Speaking with GQ, Francis Ford Coppola draws a line between what he calls “studio pictures” and “Marvel pictures.” He’s critical of Marvel for, as he describes it, making the same movie over and over again, but now he’s expanding that to include other projects. Coppola feels recent movies like No Time to Die and Dune are equally interchangeable, saying…
While Francis Ford Coppola is very complimentary of the filmmakers behind Dune and No Time to Die, despite not knowing Cary Fukunaga’s name, he feels that the movies they are making are not up to the talent and artistry of the people, that the films are essentially still “Marvel pictures” by his definition.
Certainly, nobody is going to confuse a scene from Dune for a scene from No Time to Die really. If your broad definition is that movies with big expensive action sequences are essentially all the same, then yeah, I guess they both qualify as that.
To be fair, Francis Ford Coppola is a guy who has rarely been happy with the state of Hollywood. Back in the ‘60 he didn’t like “studio pictures” anymore than he likes “Marvel pictures” today, which is why, with some financial backing from his friend George Lucas, he founded American Zoetrope in 1969. The idea was to be able to produce movies from outside the studio system.
Francis Ford Coppola has been largely out of Hollywood since about 2013, though he’s still trying to get his passion project Megalopolis made, and if it happens we could see him in the director’s chair again.

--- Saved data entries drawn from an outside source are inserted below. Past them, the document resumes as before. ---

Estimates from a network trained on simulations for possibly hypothetical materials (not calculations)

Formula & Symmetry & Method & Energy separation of the spin-split conduction bands [meV] \\
\hline
AgTlRaSe3 & Pnma & ML-r2SCAN + SOC & 0.0 \\
CuBi$_{2}$S$_{3}$ & P-1 & ML-r2SCAN + SOC & 0.0 \\
Ca$_{3}$SiO & Imma & ML-r2SCAN + SOC & 0.0 \\
MgRbCsBr$_{4}$ & P2$_{1}$/m & ML-r2SCAN + SOC & 0.0 \\
AlScPb$_{2}$Se$_{5}$ & Cmc2$_{1}$ & ML-r2SCAN + SOC & 29.6 \\
SrLi$_{4}$N$_{2}$ & I4$_{1}$/amd & ML-r2SCAN + SOC & 0.0 \\
Sb$_{13}$H$_{10}$BrNO & P-1 & ML-r2SCAN + SOC & 0.0 \\
KLa2AuS4 & Cmcm & ML-r2SCAN + SOC & 0.0 \\
Li2Bi3O4F3 & P212121 & ML-r2SCAN + SOC & 60.9 \\
Bi2Se2O5(SeO3)2 & P21/c & ML-r2SCAN + SOC & 0.0 \\
CdK$_{2}$GeCl$_{6}$ & R-3 & ML-r2SCAN + SOC & 0.0 \\
Tl$_{2}$AlPSe$_{4}$S$_{5}$ & C2/c & ML-r2SCAN + SOC & 0.0 \\
Ca$_{2}$O$_{3}$ & P2$_{1}$/c & ML-r2SCAN + SOC & 0.0 \\
CuSc$_{2}$TlS$_{4}$ & Cmcm & ML-r2SCAN + SOC & 0.0 \\
ZrGaNaCl$_{6}$ & P-31c & ML-r2SCAN + SOC & 0.0 \\
HgPbK$_{2}$Cl$_{6}$ & R-3 & ML-r2SCAN + SOC & 0.0 \\
AgInSe$_{2}$O$_{8}$ & I4/mmm & ML-r2SCAN + SOC & 0.0 \\
Cs2ZnSe2 & Pbam & ML-r2SCAN + SOC & 0.0 \\
Nb$_{2}$SiSe$_{4}$ & P2$_{1}$/c & ML-r2SCAN + SOC & 0.0 \\
Pa$_{2}$BaSe$_{6}$ & C2/m & ML-r2SCAN + SOC & 0.0 \\
C10H24Tl2I6P2 & P-1 & ML-r2SCAN + SOC & 0.0 \\
LiSi$_{2}$N$_{2}$H$_{11}$ & P2$_{1}$/c & ML-r2SCAN + SOC & 0.0 \\
SiSCl$_{2}$ & Pna2$_{1}$ & ML-r2SCAN + SOC & 0.0 \\
InAl$_{3}$Cs$_{6}$As$_{6}$ & P-42m & ML-r2SCAN + SOC & 0.1 \\
KGeI$_{3}$ & P2$_{1}$2$_{1}$2$_{1}$ & ML-r2SCAN + SOC & 12.1 \\
C$_{14}$H$_{12}$Cl$_{3}$N$_{5}$Os & C2/c & ML-r2SCAN + SOC & 0.0 \\
BiGdSrBaSe$_{6}$ & R-3m & ML-r2SCAN + SOC & 0.0 \\
C$_{8}$H$_{6}$ClN & P-1 & ML-r2SCAN + SOC & 0.0 \\
Sr$_{4}$N$_{2}$Te & Cmcm & ML-r2SCAN + SOC & 0.0 \\
K$_{5}$FrF$_{6}$ & C2/m & ML-r2SCAN + SOC & 0.0 \\
AlS & R3m & ML-r2SCAN + SOC & 0.0 \\
NbAg$_{2}$RbF$_{8}$ & P2/m & ML-r2SCAN + SOC & 0.0 \\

There’s certainly no argument that when Hollywood finds something that works, they will try to reproduce those results. It happens with actors, it happens with genres. When a movie like Hunger Games is a success we see every YA dystopian book get its rights snatched up in an attempt to make another successful franchise. Certainly Coppola isn’t wrong that there is some degree of similarity between Marvel movies.
But whether movies like No Time to Die or Dune should be painted with the same brush is perhaps another matter. And even if they are similar, it’s yet another question whether that makes them lesser movies in any real way. This is a debate that won’t be ending anytime soon.